## PROVIDED TEXT
_ _ _ _ _

I continue to gain physically, and as I do, with no business cares, I feel it in more and more strongly, that I should get busy somehow, somewhere in advocating our national principles.
The Administration is making lots of ammunition, that is practically going to waste for want of attention. The reactionary republicans will control, and will limit their campaign to the tariff largely. The time to expose those things is when there is no direct campaign on. We should in some way have an understanding with and a plan of national cooperation. So far as this state is concerned that work must devolve largely upon you. Richards will concentrate on his primary law amendments, but I have no doubt will work with us when we are ready. Now so far as The Progressive Party is concerned, I stand just where I advised you before election I would, but could not, without being misunderstood take that position publicly.

I can and will be glad to cooperate with the true progressives.

I would not trust the men in this state who deserted us for Johnson, but there is no necessity of making that public at present.

So far as the National organization, I could not cooperate with them so long as they are financed and controlled by Perkins.

Now the thing for you to find out first is, as to what extent after the prominent desertions of the McCormicks, can Perkins control the national organization. Roosevelt will go with Perkins I think.

_ _ _ _ _

## TASKS TO PERFORM
A) Which surnames, singular or plural, appear in the provided text? List each one once, in order of first appearance.
B) Does each of these statements agree with the provided text? Answer yes or no for each and quote the deciding words exactly: (i) The writer is losing strength physically. (ii) Richards will concentrate on amendments to his primary law. (iii) The writer thinks Roosevelt will side against Perkins.

## DATASET CONTENT
_ _ _ _ _

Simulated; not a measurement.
{"formula": "EuAgScS3", "space_group": "C2/m", "property": "orbital make-up of the electronic states", "method": {"name": "r²SCAN, with Löwdin's projections of the states", "program": "our DFT code", "known_error": "In our tests on 61 crystals, our DFT code and VASP agreed within 0.05 eV on a centre and 1 point on a share nine times in ten, but another choice of orbitals often changes a share by 10 to 60% of itself, and typically moves a centre by 0.1 eV, or by 0.3 for an early metal's d and 0.7 for a metal's p."}, "notes": ["Our DFT code projects the states on free atoms' orbitals, made orthogonal by Löwdin's method, and our own script averages over energy, so counts and shares are approximate.", "A shell's centre is the mean energy of the middle 80% of its filled states, over all its element's atoms, and its marks are the means around their 10% and 90% points. Its count includes its share of the bonds, so a formally empty shell has one too.", "Energies are from the Fermi level, and states are counted down to −12 eV, or −17 for Eu 5d, Sc 3d and S 3p. A shell may have gaps between its marks, so its centre is a mean and needn't be a level. Weight in a distant band can pull a mark far out, and the centre too.", "Densities of states are of both spins, and are converged to about 5%, except beside narrow peaks and in dips. Those at the Fermi level are averaged over about 0.1 eV, so beside a steep edge they take in its tail.", "The rest of the states lies in shells that aren't named, such as most elements' outer s, or in no orbital, as between the atoms. Most metals' empty p shells aren't projected on, so their neighbours' counts and shares take in part of that weight.", "The d shells of Eu and Sc are wide enough to take in part of the neighbours' states, so their weight in the filled states and at the Fermi level can be too high.", "These states are calculated without spin–orbit coupling, which would split Eu 4f.", "The remaining notes are on the crystal's structure and ground state.", "r²SCAN can make the volume of a compound of divalent Eu 5% too small.", "r²SCAN can choose the wrong magnetic order in a metal."], "caution": "Some of these results are doubtful; see the notes after them.", "values": {"filled_shells": {"Ag 4d": {"electrons_per_atom": 9.8, "centre_eV": -4.74, "lower_mark_eV": -6.1, "upper_mark_eV": -2.7}, "Eu 5d": {"electrons_per_atom": 1.4, "centre_eV": null, "lower_mark_eV": null, "upper_mark_eV": -2.2}, "Eu 4f": {"electrons_per_atom": 6.9, "centre_eV": -0.18, "lower_mark_eV": -0.3, "upper_mark_eV": -0.1}, "Sc 3d": {"electrons_per_atom": 1.6, "centre_eV": null, "lower_mark_eV": null, "upper_mark_eV": -1.8}, "S 3p": {"electrons_per_atom": 4.8, "centre_eV": -4.06, "lower_mark_eV": -5.9, "upper_mark_eV": -2.2}}, "states_at_the_fermi_level_per_eV_per_atom": 0.25, "mean_states_per_eV_per_atom_in_ranges_from_the_fermi_level": {"−1.5 to 0 eV": 0.82, "−0.3 to 0 eV": 3.62, "0 to 0.3 eV": 0.08, "0 to 1.5 eV": 0.49}, "shares_at_the_fermi_level_percent": {"Eu 4f": 93, "Sc 3d": 2, "S 3p": 2, "Eu 5d": 1, "the rest": 1}, "states_at_the_fermi_level_per_eV_per_atom_of_its_element": {"Ag 4d": 0.004, "Eu 5d": 0.022, "Eu 4f": 1.42, "Sc 3d": 0.033, "S 3p": 0.011}}, "structure": {"cell": {"a": 16.751, "b": 3.811, "c": 8.156, "beta": 103.13}, "sites": [["Ag", "4i", 0.024, 0, 0.7134], ["Eu", "4i", 0.3649, 0, 0.9263], ["Sc", "4i", 0.3329, 0, 0.4134], ["S", "2a", 0, 0, 0], ["S", "2d", 0, 0.5, 0.5], ["S", "4i", 0.1741, 0, 0.3683], ["S", "4i", 0.1832, 0, 0.8145]], "relaxed_in": "r²SCAN", "starting_structure": "a calculated one from the Open Quantum Materials Database"}, "ground_state": {"method": "r²SCAN", "program": "our DFT code", "energy_above_hull_meV_per_atom": 51, "magnetic_order": "antiferromagnetic", "kind_of_order_is_decided_in_this_method": false}, "notes_on_the_results": {"notes": ["Part of Eu 5d lies far down, among the s bands, which pull its lower mark down to −13.7 eV, and can pull its centre too, which comes out at −5.69 eV, so neither is given as a value.", "Part of Sc 3d lies far down, among the s bands, which pull its lower mark down to −10.1 eV, and can pull its centre too, which comes out at −4.23 eV, so neither is given as a value.", "Averaged over about 0.1 eV, the curve that gives the ranges' means has 0.793 at its own Fermi level, so the figures at the Fermi level depend much on how the states are smeared and sampled.", "Within 1.5 eV of the Fermi level the density of states, per eV and atom and averaged over about 0.1 eV, is highest (4.62) at −0.15 eV. It stays above half of that from −0.28 to −0.08 eV. Unaveraged, it is under 0.002, as in a gap or a very light band, from about −0.81 to −0.41 eV.", "The remaining notes are on the crystal's structure and ground state.", "The magnetic order is undecided, since the lowest states are too close to rank with confidence.", "r²SCAN puts europium's filled 4f states too high, which often closes a gap. In that functional the crystal's electrons nearly fill whole bands, so the real one may well be a semiconductor."]}, "run_times": {"this_property": ["Our DFT code, r²SCAN single point with density of states (24 atoms, 135 k-points, 612-point k-mesh for the density of states, spin-polarised): 6.1 min on 16 vCPUs (Intel Xeon)."]}}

_ _ _ _ _

## RESPONSE LIST
A)
- Richards
- Johnson
- Perkins
- McCormicks
- Roosevelt

B)
(i) No: "I continue to gain physically"
(ii) Yes: "Richards will concentrate on his primary law amendments"
(iii) No: "Roosevelt will go with Perkins I think."